— Task to carry out —
List every coefficient whose value is sought in the opening post of the forum thread about applying asymptotic functions.

I'm studying from Applied Partial Differential Equations (Haberman) and got stuck on the last question (c) shown below. How do I find the coefficients $a_1, a_2, b_1$ and $b_2$?
Problem
My Work
So from questions (a) and (b), I found $$J_{1/2}(z)=z^{-1/2}(a_1 cos(z)+a_2sin(z))$$ and $$Y_{1/2}=z^{-1/2}(b_1cos(z)+b_2sin(z))$$
I know that as $z\to0$ (small z):$$J_m(z)=\begin{cases}1 & m=0 \\ \frac{1}{2^mm!}z^m & m\gt 0 \end{cases}$$ and $$Y_m(z)=\begin{cases}\frac{2}{\pi}ln(z) & m=0 \\ \frac{-2^m(m-1)!}{\pi}z^{-m} & m\gt 0 \end{cases}$$
How do I apply these asymptotic functions?
I do one for you, and you will get going, I guess.
First, $(1/2)!=\Gamma(3/2)=\sqrt{\pi}/2$, so, as $z\approx 0$, $$ J_{1/2}(z)\approx \frac{1}{\sqrt{2}\sqrt{\pi}/2}z^{1/2}=\frac{\sqrt{2}}{\sqrt{\pi}}z^{1/2}. $$ I guess you know that $\cos z\approx 1$ and that $\sin z\approx z$ for small $z$. Thus $$ z^{-1/2}(a_1\cos z+a_2\sin z)\approx z^{-1/2}(a_1+a_2z)=\frac{a_1}{z^{1/2}}+a_2z^{1/2}. $$ By comparison, we find that here $a_1=0$ and $a_2=\sqrt{2}/\sqrt{\pi}$.
Now try the rest for yourself.

— Entries shown —
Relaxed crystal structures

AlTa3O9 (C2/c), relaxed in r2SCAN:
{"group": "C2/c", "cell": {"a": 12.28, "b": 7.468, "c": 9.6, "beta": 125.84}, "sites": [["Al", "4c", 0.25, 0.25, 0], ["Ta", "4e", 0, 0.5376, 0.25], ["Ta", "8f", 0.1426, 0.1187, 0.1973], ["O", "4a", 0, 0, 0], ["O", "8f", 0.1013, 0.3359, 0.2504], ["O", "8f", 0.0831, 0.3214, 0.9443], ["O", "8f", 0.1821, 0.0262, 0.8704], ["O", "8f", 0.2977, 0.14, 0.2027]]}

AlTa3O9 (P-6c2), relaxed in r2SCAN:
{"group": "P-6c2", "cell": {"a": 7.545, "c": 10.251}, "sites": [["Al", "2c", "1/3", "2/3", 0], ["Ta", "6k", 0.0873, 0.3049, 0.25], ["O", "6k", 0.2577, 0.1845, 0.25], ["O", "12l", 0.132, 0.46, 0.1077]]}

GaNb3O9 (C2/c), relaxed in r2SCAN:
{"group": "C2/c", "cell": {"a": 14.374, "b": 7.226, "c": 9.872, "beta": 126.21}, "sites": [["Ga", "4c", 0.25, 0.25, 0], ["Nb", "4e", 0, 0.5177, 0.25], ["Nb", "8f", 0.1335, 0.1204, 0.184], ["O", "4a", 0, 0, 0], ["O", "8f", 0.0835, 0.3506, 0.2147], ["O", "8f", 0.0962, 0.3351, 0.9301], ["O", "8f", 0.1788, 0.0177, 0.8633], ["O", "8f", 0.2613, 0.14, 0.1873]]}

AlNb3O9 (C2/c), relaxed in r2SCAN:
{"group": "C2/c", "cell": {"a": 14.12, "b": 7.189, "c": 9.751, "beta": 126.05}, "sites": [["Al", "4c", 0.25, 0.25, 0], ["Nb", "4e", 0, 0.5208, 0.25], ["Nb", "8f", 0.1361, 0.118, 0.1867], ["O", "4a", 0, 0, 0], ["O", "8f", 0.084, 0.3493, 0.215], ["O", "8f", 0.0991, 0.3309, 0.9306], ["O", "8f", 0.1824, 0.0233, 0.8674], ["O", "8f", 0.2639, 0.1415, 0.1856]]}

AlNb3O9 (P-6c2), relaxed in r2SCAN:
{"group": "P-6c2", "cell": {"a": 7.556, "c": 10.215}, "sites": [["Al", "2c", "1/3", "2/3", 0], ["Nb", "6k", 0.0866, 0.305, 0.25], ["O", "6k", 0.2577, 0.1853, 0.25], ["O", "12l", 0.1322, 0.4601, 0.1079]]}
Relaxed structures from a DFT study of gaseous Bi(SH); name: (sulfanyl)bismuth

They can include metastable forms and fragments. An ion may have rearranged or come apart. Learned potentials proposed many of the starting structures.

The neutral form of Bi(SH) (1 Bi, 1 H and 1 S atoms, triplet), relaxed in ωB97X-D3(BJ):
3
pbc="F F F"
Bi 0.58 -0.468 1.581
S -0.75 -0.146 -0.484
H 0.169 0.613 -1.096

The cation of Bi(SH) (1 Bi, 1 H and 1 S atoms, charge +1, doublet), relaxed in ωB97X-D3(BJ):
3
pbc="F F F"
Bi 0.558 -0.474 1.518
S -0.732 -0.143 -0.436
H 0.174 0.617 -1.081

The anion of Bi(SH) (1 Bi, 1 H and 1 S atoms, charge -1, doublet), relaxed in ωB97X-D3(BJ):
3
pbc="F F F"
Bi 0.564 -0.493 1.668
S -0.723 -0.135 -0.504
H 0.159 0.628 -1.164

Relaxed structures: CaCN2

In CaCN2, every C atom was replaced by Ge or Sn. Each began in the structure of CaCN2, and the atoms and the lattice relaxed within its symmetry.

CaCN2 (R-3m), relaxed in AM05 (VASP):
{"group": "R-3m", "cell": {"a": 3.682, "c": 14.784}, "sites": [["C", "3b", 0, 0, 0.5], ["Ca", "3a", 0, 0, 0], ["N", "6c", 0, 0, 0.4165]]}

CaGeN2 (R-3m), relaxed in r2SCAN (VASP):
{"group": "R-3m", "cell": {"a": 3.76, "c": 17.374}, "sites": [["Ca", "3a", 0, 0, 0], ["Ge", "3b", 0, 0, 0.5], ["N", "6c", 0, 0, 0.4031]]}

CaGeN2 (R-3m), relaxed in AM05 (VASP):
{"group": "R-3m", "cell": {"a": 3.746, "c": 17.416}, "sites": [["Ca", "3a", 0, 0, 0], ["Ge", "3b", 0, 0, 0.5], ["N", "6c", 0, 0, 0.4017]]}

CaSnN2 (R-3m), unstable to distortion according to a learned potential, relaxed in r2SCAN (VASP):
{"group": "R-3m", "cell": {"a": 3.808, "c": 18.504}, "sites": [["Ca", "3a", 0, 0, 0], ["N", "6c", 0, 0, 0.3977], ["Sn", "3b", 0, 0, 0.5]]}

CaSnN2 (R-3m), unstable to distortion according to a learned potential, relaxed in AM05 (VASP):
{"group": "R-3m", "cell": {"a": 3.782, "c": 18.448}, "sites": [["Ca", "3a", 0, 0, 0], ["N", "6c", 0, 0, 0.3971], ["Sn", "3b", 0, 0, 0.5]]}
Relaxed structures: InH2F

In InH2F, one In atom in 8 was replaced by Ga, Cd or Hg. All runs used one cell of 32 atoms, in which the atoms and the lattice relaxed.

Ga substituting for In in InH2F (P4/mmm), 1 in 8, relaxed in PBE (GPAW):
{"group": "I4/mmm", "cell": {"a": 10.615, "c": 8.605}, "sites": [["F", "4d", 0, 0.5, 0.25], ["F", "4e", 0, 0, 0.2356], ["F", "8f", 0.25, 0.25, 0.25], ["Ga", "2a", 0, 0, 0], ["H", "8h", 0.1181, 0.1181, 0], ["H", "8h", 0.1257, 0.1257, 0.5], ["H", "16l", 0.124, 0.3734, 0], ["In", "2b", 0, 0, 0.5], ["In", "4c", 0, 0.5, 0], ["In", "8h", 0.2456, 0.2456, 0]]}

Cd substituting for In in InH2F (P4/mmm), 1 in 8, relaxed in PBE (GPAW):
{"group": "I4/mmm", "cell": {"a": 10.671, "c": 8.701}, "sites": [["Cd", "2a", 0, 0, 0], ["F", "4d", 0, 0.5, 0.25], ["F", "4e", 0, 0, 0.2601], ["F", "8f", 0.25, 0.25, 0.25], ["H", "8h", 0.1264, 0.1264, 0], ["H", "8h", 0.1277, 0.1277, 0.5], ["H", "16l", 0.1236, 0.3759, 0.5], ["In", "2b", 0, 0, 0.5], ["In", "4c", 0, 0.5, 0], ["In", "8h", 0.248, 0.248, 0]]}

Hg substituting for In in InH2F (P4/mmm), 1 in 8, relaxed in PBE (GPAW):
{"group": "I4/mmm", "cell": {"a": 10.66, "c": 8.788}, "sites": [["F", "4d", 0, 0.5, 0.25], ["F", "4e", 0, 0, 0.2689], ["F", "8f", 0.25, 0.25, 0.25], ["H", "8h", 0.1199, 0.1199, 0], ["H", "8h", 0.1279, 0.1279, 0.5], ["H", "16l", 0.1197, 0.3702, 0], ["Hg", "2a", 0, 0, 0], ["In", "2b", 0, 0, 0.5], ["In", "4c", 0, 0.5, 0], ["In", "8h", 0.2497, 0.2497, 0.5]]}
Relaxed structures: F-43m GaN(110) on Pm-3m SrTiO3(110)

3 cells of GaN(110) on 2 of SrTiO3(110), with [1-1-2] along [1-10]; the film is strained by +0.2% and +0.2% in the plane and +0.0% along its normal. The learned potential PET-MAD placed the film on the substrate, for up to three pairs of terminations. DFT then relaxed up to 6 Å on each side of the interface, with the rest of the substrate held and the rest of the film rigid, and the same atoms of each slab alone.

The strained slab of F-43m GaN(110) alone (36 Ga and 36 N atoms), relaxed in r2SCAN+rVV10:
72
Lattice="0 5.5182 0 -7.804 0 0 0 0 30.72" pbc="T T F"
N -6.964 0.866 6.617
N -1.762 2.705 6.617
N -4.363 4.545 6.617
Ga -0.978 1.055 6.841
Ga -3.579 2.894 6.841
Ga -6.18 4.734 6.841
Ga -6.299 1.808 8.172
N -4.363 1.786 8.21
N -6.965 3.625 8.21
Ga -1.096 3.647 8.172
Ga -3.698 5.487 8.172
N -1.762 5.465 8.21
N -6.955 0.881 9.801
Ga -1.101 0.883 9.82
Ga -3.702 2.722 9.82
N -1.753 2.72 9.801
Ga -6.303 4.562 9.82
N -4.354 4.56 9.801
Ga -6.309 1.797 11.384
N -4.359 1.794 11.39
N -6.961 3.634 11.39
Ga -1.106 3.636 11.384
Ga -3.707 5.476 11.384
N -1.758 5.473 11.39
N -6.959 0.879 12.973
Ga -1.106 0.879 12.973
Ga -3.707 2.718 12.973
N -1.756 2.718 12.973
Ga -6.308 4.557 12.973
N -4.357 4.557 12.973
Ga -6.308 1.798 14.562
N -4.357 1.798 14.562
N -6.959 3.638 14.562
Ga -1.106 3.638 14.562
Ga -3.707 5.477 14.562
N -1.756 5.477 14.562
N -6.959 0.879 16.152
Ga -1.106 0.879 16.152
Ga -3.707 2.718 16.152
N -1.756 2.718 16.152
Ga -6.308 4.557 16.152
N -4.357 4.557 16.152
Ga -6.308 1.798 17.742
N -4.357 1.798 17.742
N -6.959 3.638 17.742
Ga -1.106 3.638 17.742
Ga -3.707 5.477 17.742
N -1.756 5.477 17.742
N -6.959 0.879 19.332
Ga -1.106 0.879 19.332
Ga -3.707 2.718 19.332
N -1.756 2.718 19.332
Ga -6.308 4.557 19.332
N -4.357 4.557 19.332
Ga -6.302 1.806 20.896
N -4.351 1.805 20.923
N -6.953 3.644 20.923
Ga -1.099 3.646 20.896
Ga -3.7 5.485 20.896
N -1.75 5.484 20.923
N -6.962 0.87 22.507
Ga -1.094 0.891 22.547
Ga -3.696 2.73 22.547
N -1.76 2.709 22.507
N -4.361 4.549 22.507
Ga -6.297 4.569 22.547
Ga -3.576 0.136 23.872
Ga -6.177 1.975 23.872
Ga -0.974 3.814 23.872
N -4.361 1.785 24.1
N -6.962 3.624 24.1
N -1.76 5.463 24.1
==
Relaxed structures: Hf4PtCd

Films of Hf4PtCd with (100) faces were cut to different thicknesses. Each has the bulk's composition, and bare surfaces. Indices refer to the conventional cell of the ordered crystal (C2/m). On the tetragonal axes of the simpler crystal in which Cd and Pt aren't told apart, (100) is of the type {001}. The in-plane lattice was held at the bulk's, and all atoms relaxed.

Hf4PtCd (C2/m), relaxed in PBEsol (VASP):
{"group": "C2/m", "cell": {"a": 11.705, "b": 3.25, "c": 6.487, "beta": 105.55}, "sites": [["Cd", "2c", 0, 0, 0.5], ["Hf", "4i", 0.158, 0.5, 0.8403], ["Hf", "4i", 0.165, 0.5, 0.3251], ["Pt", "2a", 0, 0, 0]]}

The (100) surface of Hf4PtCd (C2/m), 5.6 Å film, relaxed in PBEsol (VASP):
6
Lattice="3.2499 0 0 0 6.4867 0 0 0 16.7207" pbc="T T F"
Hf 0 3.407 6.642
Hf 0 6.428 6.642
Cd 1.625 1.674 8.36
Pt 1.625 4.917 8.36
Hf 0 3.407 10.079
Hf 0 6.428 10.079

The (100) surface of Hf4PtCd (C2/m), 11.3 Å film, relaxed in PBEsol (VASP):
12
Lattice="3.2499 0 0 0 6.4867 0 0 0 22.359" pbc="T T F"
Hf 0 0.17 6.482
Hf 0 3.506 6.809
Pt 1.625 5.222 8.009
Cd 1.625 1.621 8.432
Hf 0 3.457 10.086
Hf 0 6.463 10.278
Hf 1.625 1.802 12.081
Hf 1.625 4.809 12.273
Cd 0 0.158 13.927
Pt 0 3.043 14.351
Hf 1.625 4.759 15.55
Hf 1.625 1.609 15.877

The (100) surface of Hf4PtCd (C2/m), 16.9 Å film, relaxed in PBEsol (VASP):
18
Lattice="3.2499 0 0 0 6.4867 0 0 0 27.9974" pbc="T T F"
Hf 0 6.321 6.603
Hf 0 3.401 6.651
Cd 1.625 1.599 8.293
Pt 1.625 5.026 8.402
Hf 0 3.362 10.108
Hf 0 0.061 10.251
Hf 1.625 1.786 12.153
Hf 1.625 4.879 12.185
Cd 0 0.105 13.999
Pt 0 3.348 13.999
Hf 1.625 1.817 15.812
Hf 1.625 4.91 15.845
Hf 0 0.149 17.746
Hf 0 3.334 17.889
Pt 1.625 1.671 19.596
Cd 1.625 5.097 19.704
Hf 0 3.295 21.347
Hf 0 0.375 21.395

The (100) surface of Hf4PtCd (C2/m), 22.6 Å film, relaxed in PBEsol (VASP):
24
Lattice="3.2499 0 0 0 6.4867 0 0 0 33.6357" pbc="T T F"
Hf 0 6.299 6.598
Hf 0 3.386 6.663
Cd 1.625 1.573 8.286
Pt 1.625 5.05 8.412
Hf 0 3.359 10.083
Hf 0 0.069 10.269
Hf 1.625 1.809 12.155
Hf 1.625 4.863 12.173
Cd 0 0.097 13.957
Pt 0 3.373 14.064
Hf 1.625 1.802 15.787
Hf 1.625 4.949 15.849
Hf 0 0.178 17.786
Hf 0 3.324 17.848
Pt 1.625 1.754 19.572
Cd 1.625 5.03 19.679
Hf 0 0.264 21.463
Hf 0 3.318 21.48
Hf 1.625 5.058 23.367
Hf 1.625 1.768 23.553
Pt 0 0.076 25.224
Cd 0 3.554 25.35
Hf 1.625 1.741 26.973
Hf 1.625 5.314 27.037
...
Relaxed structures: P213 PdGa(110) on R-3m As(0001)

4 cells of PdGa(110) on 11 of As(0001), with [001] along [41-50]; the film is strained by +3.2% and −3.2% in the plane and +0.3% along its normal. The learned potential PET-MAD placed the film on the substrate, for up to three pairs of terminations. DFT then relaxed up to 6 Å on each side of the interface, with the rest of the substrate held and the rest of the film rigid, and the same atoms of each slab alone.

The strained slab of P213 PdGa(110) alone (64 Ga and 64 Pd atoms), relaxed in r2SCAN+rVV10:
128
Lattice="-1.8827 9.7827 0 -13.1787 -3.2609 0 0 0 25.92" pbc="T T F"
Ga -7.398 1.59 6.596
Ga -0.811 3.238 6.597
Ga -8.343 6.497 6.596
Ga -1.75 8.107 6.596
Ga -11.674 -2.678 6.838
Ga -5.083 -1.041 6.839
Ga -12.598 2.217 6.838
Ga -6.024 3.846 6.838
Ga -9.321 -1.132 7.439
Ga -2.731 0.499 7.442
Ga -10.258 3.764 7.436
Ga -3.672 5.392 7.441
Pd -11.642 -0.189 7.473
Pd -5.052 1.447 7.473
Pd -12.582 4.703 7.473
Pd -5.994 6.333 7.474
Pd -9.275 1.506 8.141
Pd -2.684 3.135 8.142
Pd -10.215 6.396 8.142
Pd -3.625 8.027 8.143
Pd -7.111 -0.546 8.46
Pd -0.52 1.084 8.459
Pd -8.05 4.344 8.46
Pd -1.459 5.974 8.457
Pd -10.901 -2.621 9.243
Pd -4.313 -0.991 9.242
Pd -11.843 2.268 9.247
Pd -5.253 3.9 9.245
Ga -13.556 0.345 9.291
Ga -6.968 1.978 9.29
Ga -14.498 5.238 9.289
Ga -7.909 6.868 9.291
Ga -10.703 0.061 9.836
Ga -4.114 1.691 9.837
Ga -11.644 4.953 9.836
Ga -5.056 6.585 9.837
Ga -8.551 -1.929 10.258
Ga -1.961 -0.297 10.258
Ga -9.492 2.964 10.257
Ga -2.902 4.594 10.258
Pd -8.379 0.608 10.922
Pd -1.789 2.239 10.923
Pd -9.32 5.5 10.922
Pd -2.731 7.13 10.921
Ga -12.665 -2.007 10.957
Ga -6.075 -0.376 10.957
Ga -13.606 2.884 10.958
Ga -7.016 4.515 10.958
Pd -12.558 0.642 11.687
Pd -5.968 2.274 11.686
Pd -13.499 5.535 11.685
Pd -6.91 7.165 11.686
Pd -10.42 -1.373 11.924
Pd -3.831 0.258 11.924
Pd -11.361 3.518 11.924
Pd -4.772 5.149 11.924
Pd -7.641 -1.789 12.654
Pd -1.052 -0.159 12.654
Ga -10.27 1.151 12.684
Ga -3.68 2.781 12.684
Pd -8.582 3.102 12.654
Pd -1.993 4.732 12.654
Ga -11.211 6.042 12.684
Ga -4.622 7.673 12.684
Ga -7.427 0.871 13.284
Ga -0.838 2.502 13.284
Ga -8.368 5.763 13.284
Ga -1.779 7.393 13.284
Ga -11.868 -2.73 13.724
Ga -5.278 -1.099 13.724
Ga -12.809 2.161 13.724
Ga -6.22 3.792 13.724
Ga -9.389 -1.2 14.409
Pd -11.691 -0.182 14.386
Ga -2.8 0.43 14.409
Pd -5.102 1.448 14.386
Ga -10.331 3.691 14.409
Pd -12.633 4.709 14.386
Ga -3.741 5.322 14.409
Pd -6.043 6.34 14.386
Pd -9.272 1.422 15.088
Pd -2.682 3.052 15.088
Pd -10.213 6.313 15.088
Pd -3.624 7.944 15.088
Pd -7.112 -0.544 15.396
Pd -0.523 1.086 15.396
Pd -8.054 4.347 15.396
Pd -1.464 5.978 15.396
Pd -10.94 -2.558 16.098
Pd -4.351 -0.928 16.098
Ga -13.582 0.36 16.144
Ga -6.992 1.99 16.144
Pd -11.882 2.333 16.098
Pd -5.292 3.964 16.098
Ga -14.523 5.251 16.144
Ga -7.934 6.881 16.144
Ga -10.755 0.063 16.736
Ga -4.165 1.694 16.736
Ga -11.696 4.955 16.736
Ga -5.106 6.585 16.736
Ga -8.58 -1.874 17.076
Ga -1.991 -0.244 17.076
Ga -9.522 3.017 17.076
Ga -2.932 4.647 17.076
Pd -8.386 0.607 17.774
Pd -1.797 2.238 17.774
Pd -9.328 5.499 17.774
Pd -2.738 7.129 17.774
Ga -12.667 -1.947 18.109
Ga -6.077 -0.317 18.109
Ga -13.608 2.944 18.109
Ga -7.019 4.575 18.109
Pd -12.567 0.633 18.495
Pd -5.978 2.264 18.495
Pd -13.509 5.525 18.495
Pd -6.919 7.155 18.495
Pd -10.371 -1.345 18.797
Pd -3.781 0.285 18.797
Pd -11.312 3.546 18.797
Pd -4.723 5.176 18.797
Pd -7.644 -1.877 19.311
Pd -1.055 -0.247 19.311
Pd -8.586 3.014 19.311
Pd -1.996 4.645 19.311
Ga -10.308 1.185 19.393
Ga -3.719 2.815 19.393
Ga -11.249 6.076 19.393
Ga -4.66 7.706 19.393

— Answer to this problem —
The coefficients are $a_1$, $a_2$, $b_1$ and $b_2$.